Approximating W projection as a separable kernel
Bruce Merry

TL;DR
This paper demonstrates that W projection kernels in interferometric imaging can be closely approximated by separable kernels, significantly reducing storage needs while maintaining accuracy for high-resolution wide-field imaging.
Contribution
The authors introduce a method to approximate W projection kernels as separable kernels, enabling more efficient storage and computation in interferometric imaging.
Findings
Separable kernels closely approximate W projection kernels with minimal error.
Error scales with the fourth power of the field of view, remaining small at high frequencies.
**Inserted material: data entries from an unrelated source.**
Simulation summary

## Cd3S2Te (P3m1, no. 156), (0001) biaxial strain, ε = -2%
DFT (LDA) results
remark: without LO-TO splitting
top optical phonon: 305 cm-1

## Nb3SnC2Ge2 (P3m1, no. 156)
PET-OMAD-S (machine-learned potential) results
volume: 17.4 Å³/atom

## NbTeSe, 2D sheet
WC results
density of states within about 0.2 eV of the Fermi level: 1.035 states/eV per atom

## AsSb3Se3Te3 (Cm, no. 8)
PBE+D3(BJ) results
shortest distance from As to its first shell of neighbours: 2.570 Å
longest distance from As to its first shell of neighbours: 2.673 Å

## SnSi2 (I-4m2, no. 119), (110) biaxial strain, ε = +0.8%
DFT-r2SCAN results
calculated band gap: 0.41 eV

## Zr3HfO8 (I-42m, no. 121), (110) biaxial strain, ε = -0.8%
DFT-PBE results
strain normal to the (110) plane: 0.616 %

## PdTe2 (Pa-3, no. 205)
DFT-PBE results
energy of formation: -0.30 eV/atom
expt.: PdTe2 (P-3m1): formation enthalpy -0.2617 eV/atom (298.15 K, solution calorimetry)

## tetragonal Ruddlesden-Popper Sr3Hf2O7 (I4/mmm)
MACE-MPA-0+D3(BJ) (machine-learned potential) results
volume: 14.7 Å³/atom

## Sc3La4LuSi4 (C2/m, no. 12), [001] axis strained uniaxially by +1%
DFT-PBEsol results
density of states within about 0.4 eV of the Fermi level: 1.093 states/eV per atom
energy relative to the unstrained cell: 0.818 meV/atom
uniaxial stress, positive in tension: 1.132 GPa

## Cd2MgTe3 (P3m1, no. 156), [11-20] axis strained uniaxially by +2.4%
MACE-MPA-0 (machine-learned potential) results
volume: 36.3 Å³/atom

## Ni2Mn3Si (Fd-3m, no. 227), (001)-plane biaxial strain: +1.5%, cell clamped out of plane
r2SCAN+rVV10 results
net moment: 1.95 μB/atom

## Sn2PbBaO6 (Pmm2, no. 25)
DFT-PBEsol results
remark: without LO-TO splitting
top optical phonon: 682 cm-1

## HfCa4O6 (R-3c, no. 167)
SevenNet-0 (machine-learned potential) results
lowest optical phonon at the zone centre (negative if imaginary): 85.68 cm⁻¹

## ZrGeO4 (P21)
DFT-PBE results
elastic Debye temperature: 472.7 K

## TiZr2Sr3O9 (Cmmm, no. 65), +1.5% shear deformation between [010] and [100]
PBE0+D3(BJ)-ATM results
calculated smallest direct gap: 5.221 eV

## AlGaSb2 (Cm, no. 8)
DFT-PBEsol results
remark: doubtful
mean electron mass: 0.13 m_e

## GdYP2 (R-3m)
DFT-r2SCAN results
net moment: 1.75 μB/atom

## Cs2MnFeS4 (Imm2), -1% biaxial strain in the (001) plane
DFT-PBE results
remark: not the ground state
calculated band gap: 0.00 eV

## Al3GaN4 (Pm, no. 6), (010) biaxial strain, ε = -1%
HSE06@PBE results
calculated band gap: 4.98 eV
expt.: Al0.75Ga0.25N (alloy, wurtzite, P63mc): band gap 5.25 eV (film, 300 K, deep-UV photoluminescence)

## ZrTa5C3Si3 (Cm, no. 8)
SevenNet-0 (machine-learned potential) results
energy of formation: -0.55 eV/atom

## Ge2SiN4 (Cc, no. 9), [010] axis strained uniaxially by -1%
DFT-r2SCAN results
remark: doubtful
hole mass (harmonic mean over directions): 1.390 m_e

## PdFe5 (P-3m1, no. 164)
DFT-PBE results
density of states within about 0.2 eV of the Fermi level: 1.011 states/eV per atom
spin polarisation near the Fermi level: -62.57 %
largest spin moment on one atom: 2.804 μB

## GaLa3N4 (Pm-3m, no. 221)
DFT-PBEsol results
bulk modulus: 130 GPa

## VNbS2Se2 (P3m1, no. 156), 1.5 GPa
PBE+D3(BJ) results
density of states within about 0.2 eV of the Fermi level: 0.609 states/eV per atom
spin polarisation near the Fermi level: -6.23 %
largest spin moment on one atom: 0.769 μB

Hybrid algorithms further reduce approximation error, suitable for high-resolution wide-field instruments.
Abstract
W projection is a commonly-used approach to allow interferometric imaging to be accelerated by Fast Fourier Transforms (FFTs), but it can require a huge amount of storage for convolution kernels. The kernels are not separable, but we show that they can be closely approximated by separable kernels. The error scales with the fourth power of the field of view, and so is small enough to be ignored at mid to high frequencies. We also show that hybrid imaging algorithms combining W projection with either faceting, snapshotting, or W stacking allow the error to be made arbitrarily small, making the approximation suitable even for high-resolution wide-field instruments.